Nunavik Parks: moving ahead

By NUNATSIAQ NEWS

Councillors got a sneak preview of the logo that will be used to promote Nunavik’s park system at the Kativik Regional Government’s recent council meeting. The logo, now under review at Nunavik’s Avataq Cultural Institute, looks like a stylized black owl with wings and resembles images from Povungnituk’s early print shop.

In Kangiqsujuaq, shelters and an airstrip are being built this summer near Pingualuit Park, which is set to officially open for tourists in November. Rumour has it that avid pilot and movie star John Travolta has been invited to visit the park.

Meanwhile, the official status report on the Kuururjuaq Park project near Kangiqsualujjuaq and the Torngat Mountains, which contains a complete description of the proposed park, should be available later this month and the environmental and social impact statement is also underway; a joint Cree and Inuit archeology project is taking place this July for the Richmond Gulf and Clearwater Lake Park Project on the Eastern Hudson Bay and drafting of this project’s status report has begun.

The status report for Kuururjuaq will serve as the basis for public hearings on the park project, which should take place later this year.

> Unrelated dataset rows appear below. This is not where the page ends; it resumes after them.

Calculated properties

[PET-OMAD-S (machine-learned potential)] Ga3AlPN2As in Pm, #6: aggregate shear-wave velocity V_S = 3.592 km s⁻¹, elastic-constant Debye temperature T_D = 475.7 K
[PET-OMat-S (machine-learned potential)] Sr3MgHf2Zr2Sb8 in C2/m: aggregate shear-wave velocity V_S = 1.885 km s⁻¹, elastic-constant Debye temperature T_D = 203.3 K
[r2SCAN meta-GGA] TiNbRh6In4 in I4/mmm, #139: aggregate shear-wave velocity V_S = 2.030 km s⁻¹, elastic-constant Debye temperature T_D = 269.4 K
[PET-OMat-S (machine-learned potential)] Mg2Pd2Ag9Au3 in Amm2: aggregate shear-wave velocity V_S = 1.618 km s⁻¹, elastic-constant Debye temperature T_D = 209.4 K
[PET-OMAD-S (machine-learned potential)] ordered SnHf0.75Zr0.25S3 in Pm, #6: aggregate shear-wave velocity V_S = 1.921 km s⁻¹, elastic-constant Debye temperature T_D = 223.3 K
[HSE06 hybrid DFT] B5P2AsBiSb in P1, #1: aggregate shear-wave velocity V_S = 4.557 km s⁻¹, elastic-constant Debye temperature T_D = 610.5 K
[PET-OMat-S (machine-learned potential)] Sc5Sb2P2Se in C2/m, #12: aggregate shear-wave velocity V_S = 3.151 km s⁻¹, elastic-constant Debye temperature T_D = 373.0 K
[MACE-MPA-0 (machine-learned potential)] Cu4InSn2Bi in Pmm2: aggregate shear-wave velocity V_S = 1.552 km s⁻¹, elastic-constant Debye temperature T_D = 191.8 K
[SevenNet-l3i5 (machine-learned potential)] Sr2CaNi9 in R3m, #160: aggregate shear-wave velocity V_S = 2.498 km s⁻¹, elastic-constant Debye temperature T_D = 335.4 K
[SevenNet-0 (machine-learned potential)] Hf2Zr4Sn2Ge in Amm2: aggregate shear-wave velocity V_S = 1.526 km s⁻¹, elastic-constant Debye temperature T_D = 183.4 K
[PET-OMat-S (machine-learned potential)] Nb2CrFe2Ru in C2/m: aggregate shear-wave velocity V_S = 2.690 km s⁻¹, elastic-constant Debye temperature T_D = 373.3 K
[PET-MAD-S 1.6+D3(BJ) (machine-learned potential)] ordered SrSi0.25Ge0.75F in Pm, #6: aggregate shear-wave velocity V_S = 2.837 km s⁻¹, elastic-constant Debye temperature T_D = 343.8 K
[r2SCAN meta-GGA] Pd7CuAu in Cm: aggregate shear-wave velocity V_S = 1.925 km s⁻¹, elastic-constant Debye temperature T_D = 263.2 K
[DFT (PBEsol)] K2Pd3Se4 in Fmmm, #69: aggregate shear-wave velocity V_S = 1.250 km s⁻¹, elastic-constant Debye temperature T_D = 143.0 K
[PET-OMat-S (machine-learned potential)] ordered RbCuMnTe0.5S1.5 in C2, #5 (remark: not the ground state): aggregate shear-wave velocity V_S = 1.635 km s⁻¹, elastic-constant Debye temperature T_D = 187.7 K
[PET-OMAD-S (machine-learned potential)] LaY5Sb4As2 in P1, #1: aggregate shear-wave velocity V_S = 2.343 km s⁻¹, elastic-constant Debye temperature T_D = 256.4 K
[SevenNet-l3i5 (machine-learned potential)] Ni7PdSe8 in P-3m1, #164: aggregate shear-wave velocity V_S = 1.555 km s⁻¹, elastic-constant Debye temperature T_D = 209.7 K
[MACE-MPA-0 (machine-learned potential)] ordered Rb4PtAs1.5P0.5 in Cm, #8: aggregate shear-wave velocity V_S = 1.065 km s⁻¹, elastic-constant Debye temperature T_D = 103.6 K
[r2SCAN meta-GGA] Nb5VNi2 in P-4m2, #115: aggregate shear-wave velocity V_S = 3.171 km s⁻¹, elastic-constant Debye temperature T_D = 421.8 K
[DFT (PBEsol)] Co2PtPd in P4/mmm, #123: aggregate shear-wave velocity V_S = 2.913 km s⁻¹, elastic-constant Debye temperature T_D = 413.1 K
[r2SCAN meta-GGA] PtCoGe in P3m1 (remark: doubtful: it relaxed to a cell whose proportions differ from the given one's by over 8%): aggregate shear-wave velocity V_S = 1.753 km s⁻¹, elastic-constant Debye temperature T_D = 242.9 K
[SevenNet-l3i5 (machine-learned potential)] Co3NiB4 in Cm, #8: aggregate shear-wave velocity V_S = 3.671 km s⁻¹, elastic-constant Debye temperature T_D = 618.9 K
[PET-OMat-S (machine-learned potential)] AlGa4Sb3Se3 in Pmm2, #25: aggregate shear-wave velocity V_S = 2.038 km s⁻¹, elastic-constant Debye temperature T_D = 217.8 K
[PET-OMat-S (machine-learned potential)] ordered SrCuInSe1.5S1.5 in Cm, #8: aggregate shear-wave velocity V_S = 1.867 km s⁻¹, elastic-constant Debye temperature T_D = 219.6 K
[r2SCAN meta-GGA] MoWCoNi2Si4 in Cm, #8: aggregate shear-wave velocity V_S = 3.149 km s⁻¹, elastic-constant Debye temperature T_D = 437.3 K
[PET-MAD-S 1.6 (machine-learned potential)] La5TlSe2S2 in Cm, #8: aggregate shear-wave velocity V_S = 2.242 km s⁻¹, elastic-constant Debye temperature T_D = 244.9 K
[r2SCAN meta-GGA] Sc4AsP2Se in P4/mmm, #123: aggregate shear-wave velocity V_S = 4.014 km s⁻¹, elastic-constant Debye temperature T_D = 491.0 K
[MACE-MPA-0 (machine-learned potential)] CsRbIn2As2O in Cm, #8: aggregate shear-wave velocity V_S = 1.649 km s⁻¹, elastic-constant Debye temperature T_D = 176.3 K
[DFT (PBEsol)] Ti3FeRu5Si3 in Imm2, #44: aggregate shear-wave velocity V_S = 4.057 km s⁻¹, elastic-constant Debye temperature T_D = 574.9 K
[r2SCAN meta-GGA] ReWCr10 in P-1, #2: aggregate shear-wave velocity V_S = 3.731 km s⁻¹, elastic-constant Debye temperature T_D = 540.0 K
[DFT (PBEsol)] BaAlAsPO8 in P3m1, #156: aggregate shear-wave velocity V_S = 3.038 km s⁻¹, elastic-constant Debye temperature T_D = 417.9 K
[SevenNet-0 (machine-learned potential)] YLuBiSbO8 in C2, #5: aggregate shear-wave velocity V_S = 2.769 km s⁻¹, elastic-constant Debye temperature T_D = 391.5 K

In August 2004, Quebec Premier Jean Charest committed $10 million to a five-year deal designed to lead to a total of three provincial parks in Nunavik.

An administrative body within the KRG’s renewable resources department, called the Nunavik parks section, looks after Pingualuit and the other provincial parks planned for Nunavik and will eventually employ 40 people throughout the region.